Dingman: That is so interesting to hear, John, because I think in particular of a scene where you and some other characters have a vigil for another character who has passed away, and your performance in that scene is very sincere. You start crying, and it's not an exaggerated cry. It feels very tender, very reverent.
[clip from "Maddie's Secret"]
Maddie: I never wanted to be a mother. I'm too scared to do to a child what my mom did to me!
Early: Well, that is the moment. And this didn't happen consciously. The structure I was following, the narrative - which, you know, is hastily constructed through just theft, you know, just like so many TV movies, and, you know, melodramas. And of course stealing from my own life and my friends' lives. In other words, it was a very unconscious process of cobbling it all together. But once I got to that scene, that is where for me as the writer, the last of the comic residue dried up.
Dingman: It also seemed like something you were interested in creatively in this story was the idea of appetites. There's obviously the literal fact that Maddie wants to be a food influencer. She has trouble managing appetite issues, as we've discussed with regard to her eating disorder. But Jake, Maddie's husband in the movie, also has this totally ravenous appetite for food, and for sex, with Maddie specifically.
[clip from "Maddie's Secret"]
Jake: Hello, my beautiful wife. How was work?
Maddie: Emily tore into me again.
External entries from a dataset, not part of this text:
the RPA on the volume (on r2SCAN's orbitals) predicts that LiSnCl3 (space group #161) has a RPA atomic volume of 24.52 Å^3/atom.

the RPA on the volume (on PBEsol's orbitals) predicts that NaSbTeO6 (space group #74) has a RPA atomic volume of 14.53 Å^3/atom.

the RPA on the volume (on r2SCAN's orbitals) gives Li3CaCuN2 (space group #74) a RPA atomic volume of 12.83 Å^3/atom.

the RPA on the volume (on r2SCAN's orbitals) predicts that MgInGaTe4 (space group I-4) has a RPA atomic volume of 33.19 Å^3/atom.

the RPA on the volume (on r2SCAN's orbitals) gives CsCl-type ScPt a RPA atomic volume of 17.66 Å^3/atom. In the lab, it shows a volume of 17.48 Å³/atom (diffraction).

the RPA on the volume (on r2SCAN's orbitals) gives Mg4TiN4 (space group #2) a RPA atomic volume of 11.92 Å^3/atom.

the RPA on the volume (on PBEsol's orbitals) predicts that Na2Al2TeS3 (space group Fmm2) has a RPA atomic volume of 22.76 Å^3/atom.

the RPA on the volume (on r2SCAN's orbitals) gives Li3CuV4O12 (space group #5) a RPA atomic volume of 12.06 Å^3/atom.

the RPA on the volume (on r2SCAN's orbitals) predicts that RaMn2Sb2 (space group P-3m1) has a RPA atomic volume of 31.39 Å^3/atom.

the RPA on the volume (on r2SCAN's orbitals) gives Li2Sc(HPO4)(PO4) (space group #4) a RPA atomic volume of 10.58 Å^3/atom.

the RPA on the volume (on r2SCAN's orbitals) gives Ba2SiTe4 (space group P21/m) a RPA atomic volume of 37.07 Å^3/atom.

the RPA on the volume (on r2SCAN's orbitals) gives K5AgI4 (space group #87) a RPA atomic volume of 42.87 Å^3/atom.

the RPA on the volume (on r2SCAN's orbitals) gives Ag3ZrTe4 (space group #215) a RPA atomic volume of 31.97 Å^3/atom.

the RPA on the volume (on r2SCAN's orbitals) predicts that BaTcO3 (space group #221) has a RPA atomic volume of 13.07 Å^3/atom.

the RPA on the volume (on r2SCAN's orbitals) predicts that Li2Cu2ZrSe4 (space group C2/m) has a RPA atomic volume of 19.17 Å^3/atom.

the RPA on the volume (on r2SCAN's orbitals) gives Th2Tc2C3 (space group #12) a RPA atomic volume of 15.54 Å^3/atom.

Have you eaten anything yet?
Jake: I had some candy and some chips.
Maddie: That's not food, Jake.
Jake: Then how did I eat it?
Maddie: You'll eat anything!
Jake: I'll eat whatever's in front of me...
Dingman: And then there's also this other idea, it seemed to me, of a cultural appetite for content.
Early: I do think there's a strange decadence that I see on my phone a lot. Often, you know, I turn on my phone, on my Instagram algorithm, and it's like a busty LA girl biting into a sandwich, and there's like the juices from the meat are like pouring down her face, and she's wiping...you know, it's it's just very carnal and sexual! And you know, and there's so much obsession with like these kind of prestige food TV shows on Netflix. There's something very decadent about all of it. And it's also, you know, timed with an empire that's crumbling. And, you know, that's like a classic thing: the decadence of kings as, like, an empire is crumbling. You know, like, right before the fall. That's the monstrous, ravenous world - the dark forest that Maddie has to walk through.
Dingman: Well, John Early, writer and director of "Maddie's Secret," thank you for this conversation.
Early: Thank you so much. This was a real thrill.